Sep 15, 2011 at 11:08 am
WAITE PARK, Minn. (KNSI) - St. Cloud could be about to lose its Postal Service procession facility -- the site on 10th Avenue South in Waite Park is on the list of 250 locations nationwide targeted for possible closure by the service Thursday.
The proposal was part of a sweeping list of possible charges announced for the struggling Postal Service Thursday by Postmaster General Patrick Donahoe in Washington D.C.
"We are forced to face a new reality today," Donahoe said. "With the dramatic decline in mail volume and the resulting excess capacity, maintaining a vast national infrastructure is no longer realistic."
SITE CLOSURE LIST: See the locations of all 250 possible U.S. Postal Service facilities facing possible closure in 2012
Waite Park's procession facility was one of four Minnesota facilities under consideration for closure along with Bemidji, Duluth and Rochester.
"We'll be taking a look at each one of them on an individual basis over the next few months, using a number of criteria like what kind of savings we could realize by making a change, do we have a transportation network in place in order to handle that mail volume, and in the case of St. Cloud, does the Minneapolis facility have the capicity to take on the additional volume and what does this mean for service to customers?" U.S. Postal Service spokesman Pete Nowacki said.

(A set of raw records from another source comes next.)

Approximate values from a learned model for known or invented materials (not calculations).

With ML-r²SCAN, we obtain for the (112̄0) facet of rhombohedral Sc₄O (scandium oxide) in R3̄, no. 148 a r2SCAN-calculated hydrogen adsorption energy ΔE_H of -1.27 eV.

With ML-r²SCAN with HSE06 band edges, we obtain for Nb on Hf's site in Hf16Te6PdO52 in P1 (remark: further charges may be stable) an E(+1/0) - E_VBM of 2.40 eV.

crystal  method  remark  formation energy [eV/atom]
amorphous Ge26Te52S14Sb8  ML-r²SCAN+rVV10  a learned potential made the glass  0.0
amorphous 47ZrO2–39TiO2–14SiO2 (mol%)  ML-r²SCAN+rVV10  a learned potential made the glass  -3.4
amorphous Fe47Co42B11  ML-r2SCAN  a learned potential made the glass  0.0
amorphous Ge14In6Se80  ML-r²SCAN+rVV10  a learned potential made the glass  -0.1
amorphous Sb16Ge13P11Te60  ML-r²SCAN+rVV10  a learned potential made the glass  0.1
amorphous Si84Sc16 oxide  ML-r²SCAN+rVV10  a learned potential made the glass  -3.1
amorphous 61WO3–39ZnO (mol%)  ML-r²SCAN+rVV10  a learned potential made the glass  -2.1
amorphous Ta78N22  ML-r2SCAN  a learned potential made the glass  -0.4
Approximate values from a learned model for possibly hypothetical materials (not calculations).

At the ML model of a dielectric-dependent hybrid with spin–orbit coupling level, the β-Al₀.₂₅In₀.₂₅Ga₁.₅O₃/β-AlGaO₃ heterojunction, (010) orientation, at the in-plane lattice constant of β-Al₀.₂₅In₀.₂₅Ga₁.₅O₃ (remark: this method failed a lab check) shows a hole barrier from the first layer into the second of 0.01 eV.

At the ML model of a dielectric-dependent hybrid with spin–orbit coupling level, the β-(AlₓGa₁₋ₓ)₂O₃ (x = 0.375)/β-(AlₓGa₁₋ₓ)₂O₃ (x = 0.75) heterojunction, (010) orientation, at the in-plane lattice constant of β-Al₀.₅In₀.₅GaO₃ (remark: this method failed a lab check) shows a hole barrier from the first layer into the second of 0.19 eV.

According to an ML model of a dielectric-dependent hybrid with spin–orbit coupling, the PbTiO₃/KₓNa₁₋ₓNbO₃ (x = 0.5) heterojunction, (001) orientation, at the in-plane lattice constant of Ba₀.₅Pb₀.₅TiO₃ (remark: this method failed a lab check) has a hole barrier from the first layer into the second of 1.00 eV.

At the ML model of a dielectric-dependent hybrid with spin–orbit coupling level, the KTaₓSb₁₋ₓO₃ (x = 0.5)/LaScO₃ heterojunction, (001) orientation, at the in-plane lattice constant of KTaO₃ (remark: this method failed a lab check) shows a hole barrier from the first layer into the second of -0.51 eV.

At the ML model of a dielectric-dependent hybrid with spin–orbit coupling level, the KTaₓNb₁₋ₓO₃ (x = 0.5)/Ba₀.₅Sr₀.₅Hf₀.₂₅Sn₀.₇₅O₃ heterojunction, (001) orientation, at the in-plane lattice constant of BaSn₀.₅Ti₀.₅O₃ (remark: this method failed a lab check) shows a hole barrier from the first layer into the second of 0.59 eV.

At the ML model of a dielectric-dependent hybrid with spin–orbit coupling level, the PbSnO₃/Sr₀.₅Pb₀.₅Sn₀.₅Ti₀.₅O₃ heterojunction, (001) orientation, at the in-plane lattice constant of PbSnO₃ (remark: this method failed a lab check) shows a hole barrier from the first layer into the second of -0.05 eV.

At the ML model of a dielectric-dependent hybrid with spin–orbit coupling level, the LaₓY₁₋ₓAlO₃ (x = 0.5)/LaAlₓSc₁₋ₓO₃ (x = 0.75) heterojunction, (001) orientation, at the in-plane lattice constant of NdScO₃ (remark: this method failed a lab check) shows a hole barrier from the first layer into the second of -0.13 eV.

At the ML model of a dielectric-dependent hybrid with spin–orbit coupling level, β-Al0.5In0.5GaO3/β-Al1.5In0.5O3 on β-In0.5Ga1.5O3(010) (remark: this method failed a lab check) shows a hole barrier from the first layer into the second of 0.40 eV.

At the ML model of a dielectric-dependent hybrid with spin–orbit coupling level, the β-Al₀.₇₅In₀.₅Ga₀.₇₅O₃/β-(AlₓGa₁₋ₓ)₂O₃ (x = 0.375) heterojunction, (001) orientation, at the in-plane lattice constant of β-AlGaO₃ (remark: this method failed a lab check) shows a hole barrier from the first layer into the second of 0.28 eV.

According to an ML model of a dielectric-dependent hybrid with spin–orbit coupling, the SrₓPb₁₋ₓSnO₃ (x = 0.5)/PbSnₓTi₁₋ₓO₃ (x = 0.5) heterojunction, (001) orientation, at the in-plane lattice constant of Y₀.₅Bi₀.₅ScO₃ (remark: this method failed a lab check) has a hole barrier from the first layer into the second of -0.30 eV.

At the ML model of a dielectric-dependent hybrid with spin–orbit coupling level, the β-(InₓGa₁₋ₓ)₂O₃ (x = 0.125)/β-(InₓGa₁₋ₓ)₂O₃ (x = 0.25) heterojunction, (010) orientation, at the in-plane lattice constant of β-Ga₂O₃ (remark: this method failed a lab check) shows a hole barrier from the first layer into the second of -0.07 eV.

According to an ML model of a dielectric-dependent hybrid with spin–orbit coupling, the SrHfₓTi₁₋ₓO₃ (x = 0.5)/PbTiO₃ heterojunction, (001) orientation, at the in-plane lattice constant of GdScO₃ (remark: this method failed a lab check) has a hole barrier from the first layer into the second of -1.33 eV.

According to an ML model of a dielectric-dependent hybrid with spin–orbit coupling, the La₀.₅Y₀.₅Al₀.₅Sc₀.₅O₃/NaNbO₃ heterojunction, (001) orientation, at the in-plane lattice constant of SrTiO₃ (remark: this method failed a lab check) has a hole barrier from the first layer into the second of -0.04 eV.

According to an ML model of a dielectric-dependent hybrid with spin–orbit coupling, the KₓNa₁₋ₓNbO₃ (x = 0.5)/AgTaₓNb₁₋ₓO₃ (x = 0.25) heterojunction, (001) orientation, at the in-plane lattice constant of Ba₀.₅Sr₀.₅Zr₀.₂₅Ti₀.₇₅O₃ (remark: this method failed a lab check) has a hole barrier from the first layer into the second of -0.57 eV.

According to an ML model of a dielectric-dependent hybrid with spin–orbit coupling, the BaₓPb₁₋ₓSnO₃ (x = 0.5)/YInO₃ heterojunction, (001) orientation, at the in-plane lattice constant of SrTiO₃ (remark: this method failed a lab check) has a hole barrier from the first layer into the second of 0.01 eV.

According to an ML model of a dielectric-dependent hybrid with spin–orbit coupling, the β-(AlₓIn₁₋ₓ)₂O₃ (x = 0.75)/β-AlGaO₃ heterojunction, (010) orientation, at the in-plane lattice constant of β-Al₁.₅In₀.₅O₃ (remark: this method failed a lab check) has a hole barrier from the first layer into the second of -0.26 eV.

According to an ML model of a dielectric-dependent hybrid with spin–orbit coupling, the β-Al₁.₅In₀.₂₅Ga₀.₂₅O₃/β-Al₁.₂₅In₀.₅Ga₀.₂₅O₃ heterojunction, (001) orientation, at the in-plane lattice constant of β-Al₀.₂₅Ga₁.₇₅O₃ (remark: this method failed a lab check) has a hole barrier from the first layer into the second of -0.22 eV.

At the ML model of a dielectric-dependent hybrid with spin–orbit coupling level, the KTaₓSb₁₋ₓO₃ (x = 0.5)/YAlₓSc₁₋ₓO₃ (x = 0.75) heterojunction, (001) orientation, at the in-plane lattice constant of SrHf₀.₅Ge₀.₅O₃ (remark: this method failed a lab check) shows a hole barrier from the first layer into the second of -0.32 eV.

At the ML model of a dielectric-dependent hybrid with spin–orbit coupling level, Ba0.5Pb0.5ZrO3/BaTi0.25Ge0.75O3 on LSAT(001) (remark: this method failed a lab check) shows a hole barrier from the first layer into the second of 0.88 eV.

At the ML model of a dielectric-dependent hybrid with spin–orbit coupling level, Ba0.5Sr0.5ZrO3/NaTa0.25Sb0.75O3 on LSAT(001) (remark: this method failed a lab check) shows a hole barrier from the first layer into the second of 0.55 eV.

At the ML model of a dielectric-dependent hybrid with spin–orbit coupling level, the β-Ga₂O₃/β-(AlₓGa₁₋ₓ)₂O₃ (x = 0.125) heterojunction, (010) orientation, at the in-plane lattice constant of β-Al₁.₅Ga₀.₅O₃ (remark: this method failed a lab check) shows a hole barrier from the first layer into the second of -0.02 eV.

According to an ML model of a dielectric-dependent hybrid with spin–orbit coupling, the PbTiO₃/BiScO₃ heterojunction, (001) orientation, at the in-plane lattice constant of BiScO₃ (remark: this method failed a lab check) has a hole barrier from the first layer into the second of 0.29 eV.

At the ML model of a dielectric-dependent hybrid with spin–orbit coupling level, the β-Al₁.₂₅In₀.₅Ga₀.₂₅O₃/β-(AlₓGa₁₋ₓ)₂O₃ (x = 0.625) heterojunction, (001) orientation, at the in-plane lattice constant of β-Ga₂O₃ (remark: this method failed a lab check) shows a hole barrier from the first layer into the second of 0.11 eV.

At the ML model of a dielectric-dependent hybrid with spin–orbit coupling level, the BiYO₃/CaZrO₃ heterojunction, (001) orientation, at the in-plane lattice constant of SrTi₀.₅Ge₀.₅O₃ (remark: this method failed a lab check) shows a hole barrier from the first layer into the second of 1.50 eV.

At the ML model of a dielectric-dependent hybrid with spin–orbit coupling level, the LaₓBi₁₋ₓLuO₃ (x = 0.5)/KTaₓNb₁₋ₓO₃ (x = 0.5) heterojunction, (001) orientation, at the in-plane lattice constant of PbTiO₃ (remark: this method failed a lab check) shows a hole barrier from the first layer into the second of 1.22 eV.

At the ML model of a dielectric-dependent hybrid with spin–orbit coupling level, the SrSnO₃/K₀.₅Na₀.₅Ta₀.₂₅Nb₀.₇₅O₃ heterojunction, (001) orientation, at the in-plane lattice constant of NdGaO₃ (remark: this method failed a lab check) shows a hole barrier from the first layer into the second of -0.55 eV.

At the ML model of a dielectric-dependent hybrid with spin–orbit coupling level, the LaGaO₃/LaAlₓY₁₋ₓO₃ (x = 0.75) heterojunction, (001) orientation, at the in-plane lattice constant of NaSbO₃ (remark: this method failed a lab check) shows a hole barrier from the first layer into the second of -0.08 eV.

At the ML model of a dielectric-dependent hybrid with spin–orbit coupling level, the SrₓPb₁₋ₓTiO₃ (x = 0.5)/GdAlO₃ heterojunction, (001) orientation, at the in-plane lattice constant of CaZrO₃ (remark: this method failed a lab check) shows a hole barrier from the first layer into the second of 1.03 eV.

According to an ML model of a dielectric-dependent hybrid with spin–orbit coupling, Sr0.5Pb0.5HfO3/Sr0.5Pb0.5Sn0.5Ge0.5O3 on BiScO3(001) (remark: this method failed a lab check) has a hole barrier from the first layer into the second of 0.39 eV.

At the ML model of a dielectric-dependent hybrid with spin–orbit coupling level, YScO3/BiGa0.5Y0.5O3 on Ba0.5Pb0.5Zr0.5Ge0.5O3(001) (remark: this method failed a lab check) shows a hole barrier from the first layer into the second of -0.78 eV.

According to an ML model of a dielectric-dependent hybrid with spin–orbit coupling, β-Al0.5In0.5GaO3/β-Al0.5In0.25Ga1.25O3 on β-Al0.5In0.25Ga1.25O3(001) (remark: this method failed a lab check) has a hole barrier from the first layer into the second of 0.14 eV.

At the ML model of a dielectric-dependent hybrid with spin–orbit coupling level, the SrHfO₃/SrHfₓSn₁₋ₓO₃ (x = 0.75) heterojunction, (001) orientation, at the in-plane lattice constant of Sr₀.₅Pb₀.₅TiO₃ (remark: this method failed a lab check) shows a hole barrier from the first layer into the second of 0.16 eV.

Nowacki said in addition to internal study, the Service would also be accepting public comment as well as holding a public meeting in St. Cloud to discuss the possible closure. No meeting date had yet been set, but Nowacki promised residents would receive a few week's notice of the meeting.
"Any decision (on closing) would probably come around the first of the year and any changes would happen some time next year," Nowacki said.
The closures were just a portion of the massive restructuring laid out by Donahoe, which also included reducing mail processing equipment by as much as 50 percent, dramatically decreasing the nationwide transportation network, cutting as many as 35,000 jobs and revising service standards for first class mail from its current 1 to 3 day delivery window.
"What we're proposing is to change that into a 2 or 3 day standard, which means overnight mail for just a regular first-class piece of mail, that's probably not going to happen anymore," Nowacki said.
Nowacki said it was not immediately known how many jobs would be lost if the Waite Park facility closed, but he said the Postal Service would work with employee unions to retain as many of those affected workers as possible.
The U.S. Postal Service, who reported losses of $8.5 billion last year, said the changes could save the organization up to $3 billion a year.